Undefined. Torque is not measured in Newtons.

4 tons of force is about 35000 Newtons.
20 mm of radius is 0.02 meters.

Multiply them together and you have 35000 $\times$ 0.02 = 700 Newton-meters.

 

[unirobotics]

Undefined. Torque is not measured in Newtons.

No, torques IS measured in Newtons.

 

[jbriggs444]

No, torques IS measured in Newtons.

No, torque IS NOT measured in Newtons.

 

[unirobotics]

Newton Meters

 

[unirobotics]

I did not expect anyone to misunderstand. Actual NM is the abrv. But what is the answer, instead of haggling about a term

 

[jbriggs444]

I did not expect anyone to misunderstand. Actual NM is the abrv. But what is the answer, instead of haggling about a term

See the edit I'd already added to #5 above.

 

[vanhees71]

It's Newton times meter, i.e., Nm.

The torque relative to the origin of the frame of reference is $\vec{\tau}=\vec{r} \times \vec{F}$.

 

[unirobotics]

Ok, apologies. However, the problem is does the torque not vary with the input linear speed? The 35,000 Newtons are moving at 200mm per minute. What happens if it moves say 200mm per 20 seconds?

 

[jbriggs444]

Ok, apologies. However, the problem is does the torque not vary with the input linear speed? The 35,000 Newtons are moving at 200mm per minute.

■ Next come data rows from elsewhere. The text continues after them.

{"formula": "2H-TaS2", "sg": "P63/mmc, No. 194", "case": "wavelength: 500, thickness: 10", "xc": "r²SCAN, from the optical spectrum", "plasma energy of the free electrons [eV]": 3.00, "measured": "plasma energy = 2.98 eV (single crystal, in the basal plane, in-plane reflectivity)"}
{"formula": "NiAu3", "sg": "P4/mmm, No. 123", "xc": "r²SCAN+rVV10", "volume [Å³/atom]": 15.5}
{"formula": "CdSnSbAs", "sg": "Cc, No. 9", "xc": "r²SCAN+rVV10", "remark": "only rough, in a semimetal", "ratio of the second-greatest to the greatest of the three principal plasma energies": 0.73}
{"formula": "Mn2Sn3O8", "sg": "C2/m", "xc": "r²SCAN+U", "net moment [μB/atom]": 0.00}
{"formula": "Zr3ZnO", "sg": "Cmcm", "xc": "isotropic Eliashberg theory in r²SCAN", "superconducting temperature by isotropic Eliashberg theory in r2SCAN [K]": 1.3}
{"formula": "Hf3AlC2 MAX phase", "xc": "r²SCAN+rVV10", "shear modulus [GPa]": 134, "Young's modulus [GPa]": 316}
{"formula": "Cu2ZnSiTe4", "sg": "I-4", "xc": "HSEsol", "computed band gap [eV]": 1.36, "measured": "Cu2ZnSiTe4 (tetragonal, I-42m): band gap = 1.47 eV"}
{"formula": "MgAlO(BO3)", "sg": "Ccc2, No. 37", "xc": "r2SCAN meta-GGA", "density [g/cm³]": 2.70, "energy above competing phases [meV/atom]": 93, "cohesive energy [eV/atom]": 6.20, "measured": "MgAlO(BO3) (sinhalite, Pnma): density = 3.5 g/cm³"}
{"formula": "Sr3Ge2B6O16", "sg": "P-1, No. 2", "xc": "r2SCAN meta-GGA", "density [g/cm³]": 4.10, "energy above competing phases [meV/atom]": -8, "cohesive energy [eV/atom]": 6.24}
{"formula": "Li2SrGeTe4", "sg": "I-42m, No. 121", "xc": "AMSET without the carriers' screening of phonons (r²SCAN's bands fitted to HSE06's, with spin-orbit coupling)", "mobility of holes at 600 K by AMSET [cm²/(V s)]": 16, "peak power factor with holes at 600 K by AMSET [μW/(cm K²)]": 3.9, "Seebeck coefficient with 10¹⁹ holes per cm³ at 600 K by AMSET [μV/K]": 311, "peak figure of merit with holes at 600 K for an assumed lattice": 0.20, "mobility of holes at 600 K by AMSET along the second-best axis [cm²/(V s)]": 20, "rate at which polar phonons scatter holes in the pure crystal at 600 K [per ps]": 195.8}
{"formula": "BaIr2In5(010) surface", "sg": "Immm, No. 71", "xc": "r2SCAN meta-GGA", "surface energy [J/m2]": 0.83}
{"formula": "Ag6Si2O7", "sg": "P2/c", "case": "(100) surface", "xc": "r2SCAN meta-GGA", "surface energy [J/m2]": 0.49}
{"formula": "Ti4MoCo3", "sg": "P4/mmm", "xc": "r2SCAN meta-GGA", "shear modulus [GPa]": 87, "Young's modulus [GPa]": 222}
{"formula": "Ho2RuZn3", "sg": "R-3m", "case": "(21-31) surface", "xc": "r2SCAN meta-GGA", "surface energy [J/m2]": 1.36}
{"formula": "BaCa6Mg6", "sg": "R3m, No. 160", "xc": "r2SCAN meta-GGA", "density [g/cm³]": 1.99, "energy above competing phases [meV/atom]": 45, "cohesive energy [eV/atom]": 1.96, "states at Fermi level [per eV per atom]": 0.81}
{"formula": "Zr2RhAl3", "sg": "R-3m", "case": "(21-31) surface", "xc": "r2SCAN meta-GGA", "work function [eV]": 3.88}
{"formula": "Rb2HgAsBr6(211) surface", "sg": "Fm-3m, No. 225", "xc": "r2SCAN meta-GGA", "surface energy [J/m2]": 0.06}
{"formula": "GdTaB4", "sg": "Pbam", "case": "(110) surface", "xc": "r2SCAN meta-GGA", "surface energy [J/m2]": 2.48}
{"formula": "Li2Al2CrSbO8", "sg": "Cm, No. 8", "xc": "r²SCAN+U", "remark": "without LO-TO splitting", "top optical phonon [cm-1]": 838}
{"formula": "Ca7Tl3N2", "sg": "Cmmm, No. 65", "xc": "r2SCAN meta-GGA", "bulk modulus [GPa]": 47}
{"formula": "Lu5Ge3", "sg": "P63/mcm, No. 193", "xc": "r2SCAN meta-GGA", "net moment [μB/atom]": 0.00}
{"formula": "ScRuGe(0001) surface", "sg": "P-62m, No. 189", "xc": "r2SCAN meta-GGA", "surface energy [J/m2]": 2.00}
{"formula": "Y4AsTe3", "sg": "Cmmm, No. 65", "xc": "r2SCAN meta-GGA", "product of λ and the phonons' mean square energy in r2SCAN [meV²]": 73, "logarithmic mean energy of the phonons that couple in r2SCAN [meV]": 12.3}
{"formula": "BaCuO2", "sg": "P4/mmm, No. 123", "xc": "r²SCAN+U", "bulk modulus [GPa]": 111, "measured": "BaCuO2 (Im-3m): bulk modulus = 114 GPa"}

What happens if it moves say 200mm per 20 seconds?

No. Torque does not vary with input linear speed.

The power delivered by the torque does vary proportionally to input linear speed. You could compute that based on linear speed times linear force. Or as angular velocity times torque.

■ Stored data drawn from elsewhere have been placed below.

Calculated properties

When orthorhombic TlBr2 in Pnna, #52 is calculated with a calculation of effective masses (r2SCAN on HSE06's structure, without spin-orbit coupling), the electron DOS mass is 1.04 m_0, the valence-band DOS effective mass is 9.33 m_0, the mean hole effective mass m_h* is 8.19 m_0, the smallest splitting between the lowest and next conduction bands near the conduction band minimum is 0.05 eV, the effective electron mass m_n* in the direction of lowest mass is 0.75 m_0 and the largest principal value of the conduction-band effective mass tensor is 1.49 m_0.
We ran DD-r2SCANH with spin-orbit coupling on Cs3SCl in Pnma and found that its computed E_gap is 4.28 eV.
When CaBi2Te4 in R-3m is calculated with r2SCAN+rVV10, the frequency of the lowest-lying optic mode at the zone centre is 27 cm-1, the maximum phonon frequency ω_max at Γ (with NAC) is 221 cm-1 and the total (electronic + ionic) dielectric constant normal to the layers is 15.93.
When orthorhombic IrF4 in Fdd2, #43 is calculated with hybrid DFT (HSE06), the computed E_gap is 1.81 eV.
When orthorhombic Tm3Pd4Ge4 in Immm, #71 is calculated with DFT (r2SCAN), the intermediate principal plasma energy normalized to the largest is 0.84, the planar-surface α_s is 52 %, the T_vis (daylight, 10 nm thick film) is 28 %, the LSPR quality factor −ε′/ε″ (λ = 633 nm) is 0.00, the reflectivity at 633 nm is 45 % and the reflectance contrast between polarisations at 633 nm is 4 points.
When Ru3Rh in P63/mmc is calculated with DFT (r2SCAN), the bulk modulus B_0 is 328 GPa.
When hexagonal Ta2GeC(10-12) surface in P63/mmc, #194 is calculated with DFT (r2SCAN), the work function Φ is 4.02 eV.
When monoclinic NbSb3O8 in Pc, #7 is calculated with hybrid DFT (HSE06), the computed E_gap is 3.11 eV.
We ran DFT (r2SCAN) on Gd2Mo3O12 in P-421m and found that its frequency of the lowest-lying optic mode at the zone centre is 36 cm-1.
We ran r2SCAN+U on triclinic Ga2V4O11 in P-1, #2 and found that its bulk modulus B_0 is 209 GPa.
When MgZn4O5 in P3m1 is calculated with r2SCANh, the ε_s is 7.8.
When double perovskite Ca2ScNbO6(11-1) surface is calculated with DFT (r2SCAN), the E_surf is 1.34 J/m².
We ran r2SCANh on monoclinic ordered In0.5Ga1.5O3 in Cm, #8 and found that its ε_s is 10.5.
When HfSeI in Pmmn (scheme: MBD-FI, parts: layers) is calculated with HSE06+MBD-FI, the HSE06+MBD-FI exfoliation energy is 15.1 meV Å⁻².
We ran HSE06, of the electrons alone, at long wavelengths on rhombohedral ordered LiTa0.25Nb0.75O3 in R3, #146 and found that its refractive index anisotropy (Δn) is 0.048 and its index of refraction is 2.119.
When orthorhombic Lu2ZnN in Cmcm, #63 is calculated with Ziman's formula (on r2SCAN's electron-phonon coupling, with PBEsol's spin-orbit correction), the phonon-limited TCR at 300 K (r2SCAN, including any SOC correction) is 0.378 % per K.
We ran r2SCAN+rVV10 on triclinic CdBiAs in P1, #1 and found that its average volume per atom is 27.4 Å^3/atom.
We ran DFT (r2SCAN) on α-Na2PtO3 and found that its ρ_calc is 7.16 g/cm³, its energy relative to competing phases is 6 meV atom⁻¹ and its cohesive energy is 4.06 eV/atom.
When monoclinic Ti3Se4 in C2/m, #12 is calculated with DFT (r2SCAN) (remark: the magnetic order is undecided), the largest local moment is 0.77 μB, the μ_0M is 0.00 T and the unsigned degree of spin polarisation at E_F is 0.00 %.
When rhombohedral KYTe2 in R-3m, #166 is calculated with hybrid DFT (HSE06), the formation energy is -1.62 eV/atom.
When tetragonal ordered Ba0.5Ca0.5ZrO3 in I4mm, #107 is calculated with r2SCAN+rVV10, the ρ_calc is 5.23 g/cm³, the energy relative to competing phases is 84 meV atom⁻¹ and the cohesive energy is 6.92 eV/atom.
We ran DFT (r2SCAN) on orthorhombic Ti7Sn3H2 in Cmmm, #65 and found that its formation energy is -0.43 eV/atom.
We ran DFT (r2SCAN) on tetragonal ErMn2Si2 in I4/mmm, #139 and found that its formation energy is -0.64 eV/atom.
We ran DFT (r2SCAN) on tetragonal PaRhAl5(100) surface in P4/mmm, #123 and found that its E_surf is 1.67 J/m².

For force in Newtons and velocity in meters per second, the resulting power in Watts is simply force times [parallel] velocity.

For torque in Newton-meters and angular velocity in radians per second, the resulting power in Watts is simply torque times [aligned] angular velocity.

 

[unirobotics]

Thank you for your answer. It helped a great deal. Instead of posting a new question could I perhaps procure help in this:
what is the torque generated by an input shaft turning at 2000 RPM with an input NM torque of 0.32NM?

 

[unirobotics]

the shaft is 25mm Dia

 

[jbriggs444]

Thank you for your answer. It helped a great deal. Instead of posting a new question could I perhaps procure help in this:
what is the torque generated by an input shaft turning at 2000 RPM with an input NM torque of 0.32NM?

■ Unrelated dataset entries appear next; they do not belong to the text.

DFT results

At the r²SCAN+rVV10 level, triclinic C13H13NO6 (space group P-1, no. 2) shows a N 2p orbital occupancy per atom of 1.9 and an occupied N 2p band center relative to the valence band maximum of -7.83 eV.
At the r²SCAN level, monoclinic KTlO (space group C2/m, no. 12) shows a m_e* at 13° from a of 0.35 m₀, a m_e* at 13° from the ab-plane normal of 0.47 m₀ and an effective mass of electrons along the crystallographic b axis of 0.51 m₀.
At the r²SCAN level, orthorhombic V3WRu2 (space group Cmmm, no. 65) shows an unscreened free-electron (Drude) plasma energy of 3.92 eV, a minimum unscreened ħω_p over polarizations of 3.79 eV, a lowest-energy plasmon of 11.53 eV, an absorptance averaged over the solar spectrum in the opaque limit of 34 %, a VLT (10 nm film) of 11 % and a width of the hyperbolic frequency range of 0.00 eV.
At the r²SCAN+U level, rhombohedral NiFeO3 (space group R3, no. 146) shows a saturation magnetization of 0.48 T.
According to r²SCAN, monoclinic Rb5PuO6 (space group C2/m, no. 12) has a m_e* (8° from [10−1]) of 20 m₀ and a m_e* (6° from [101]) of 30 m₀.
At the r²SCAN level, monoclinic Sr3PdIrO6 (space group C2/c, no. 15) shows an n-type DOS effective mass of 14 m₀, an effective density of states for electrons at T = 300 K of 1.3e+21 cm^-3, a spacing of the two lowest conduction bands in the spin channel of the CBM of 0.67 eV, an effective mass of a hole (m*_h) of 2.9 m₀, a hole DOS effective mass of 3.2 m₀ and a N_V (300 K) of 1.4e+20 cm^-3.
According to r²SCAN+rVV10, trigonal TaNb2Te4S2 (space group P3m1, no. 156) has a logarithmic volume derivative of the magnetic moment of 1.51 and a bulk modulus B of 27.9 GPa.
According to r²SCAN+rVV10, orthorhombic CuHgSI (space group Pna2_1, no. 33) has a Cu–S nearest-neighbor distance of 2.25 angstrom, a Hg–S nearest-neighbor distance of 2.40 angstrom and a Cu–I nearest-neighbor distance of 2.63 angstrom.
According to r²SCAN, tetragonal SrCu4P3 (space group P4/mmm, no. 123) has a Cu NQCC (absolute value) of 4.16 MHz and a highest Cu NQR frequency of 2.15 MHz.
According to r²SCAN, tetragonal Li2Mn2As2H (space group I4/mmm, no. 139) has a mean atomic volume of 14.6 A^3/atom.
According to r²SCAN+rVV10, monoclinic SrGe3Cl8 (space group Cm, no. 8) has an effective mass of electrons along the crystallographic b axis of 0.30 m₀, a m_e* at 9° from the ab-plane normal of 4.7 m₀ and a m_e* at 9° from a of 25 m₀.
According to r²SCAN, monoclinic Ba8Rh2Au3 (space group C2/m, no. 12) has a worst-axis ρ_0λ of 61.8 ×10⁻¹⁶ Ω m² and a transport spin polarization P_t of -2 %.
According to r²SCAN, rhombohedral Sr2Pd3O8 (space group R-3m, no. 166) has a bulk elastic modulus of 120 GPa.
According to r²SCAN, Ag4MgF6 (space group P4/mnc) has a splitting of the top two valence bands of 0.00 eV.
According to r²SCAN, Ta3Ni20B6 (space group Fm-3m) has a Ta 5d orbital occupancy per atom of 4.0, an occupied Ta 5d band center relative to the Fermi level of -3.47 eV, a Ni 3d orbital occupancy per atom of 8.8, an occupied Ni 3d band center relative to the Fermi level of -2.39 eV, a B 2p orbital occupancy per atom of 2.8 and an occupied B 2p band center relative to the Fermi level of -4.84 eV.
According to r²SCAN, orthorhombic CeAu4Si2 (space group Cmmm, no. 65) has a N_5d(E_F) of Ce in states/(eV·Ce atom) of 0.38, a N_4f(E_F) of Ce in states/(eV·Ce atom) of 0.56, a N_5d(E_F) of Au in states/(eV·Au atom) of 0.077 and a N_3p(E_F) of Si in states/(eV·Si atom) of 0.24.
At the r²SCAN+rVV10 level, C15H13ClN2O3 (space group P-1) shows an avg. Bader vol. (C) of 9.8 Å³, an avg. Bader vol. (H) of 4.8 Å³, an avg. Bader vol. (O) of 17.6 Å³, an avg. Bader vol. (N) of 13.3 Å³ and an avg. Bader vol. (Cl) of 35.6 Å³.
According to r²SCAN, rhombohedral BaCa2MgAu4 (space group R-3m, no. 166) has an unscreened free-electron (Drude) plasma energy of 3.75 eV, a minimum unscreened ħω_p over polarizations of 3.59 eV, a lowest-energy plasmon of 10.31 eV, a −Re(ε)/Im(ε) at a wavelength of 633 nm of 0.76, an absorptance averaged over the solar spectrum in the opaque limit of 36 % and a VLT (10 nm film) of 41 %.
According to r²SCAN+U+rVV10, FeCrO2F2 (space group Pmm2) has a total magnetic moment per atom of 0.00 μB/atom.
According to r²SCAN, tetragonal Zr2NiPdAg2In2 (space group P-4m2, no. 115) has a worst-axis ρ_0λ of 20.7 ×10⁻¹⁶ Ω m².
According to r²SCAN+U, triclinic BaLaCoNbO6 (space group P1, no. 1) has a modulus of rigidity (G) of 63.7 GPa, a Young's modulus E of 167 GPa, a negative ratio of transverse to axial strain of 0.31, a density of 6.58 g/cm^3, a bulk modulus B of 146 GPa and a universal anisotropy index (5G_V/G_R + K_V/K_R − 6) of 0.28.
According to r²SCAN, orthorhombic Ti5MoMn6 (space group Immm, no. 71) has a principal component of the electric field gradient at the molybdenum site of -0.36 ×10²¹ V/m², a molybdenum electric field gradient (EFG) asymmetry parameter of 0.66, a Mo NQCC (absolute value) of 0.189 MHz and a highest Mo NQR frequency of 0.053 MHz.
At the r²SCAN level, tetragonal Sc3Mg2In (space group P4/mmm, no. 123) shows a heat of formation of -0.23 eV atom⁻¹.
According to r²SCAN, orthorhombic NiRuRh2 (space group Pmmm, no. 47) has a worst-axis ρ_0λ of 8.36 ×10⁻¹⁶ Ω m².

0.32 Nm. Barring any frictional resistance, the torque you can draw off from a shaft matches, on average, the torque you put in.

The torque delivered to the baler matches the torque delivered by the PTO on the tractor.

Note case sensitivity in unit abbreviations.

 

[A.T.]

Actual NM is the abrv.

NM : Nautical mile
Nm : Newton meter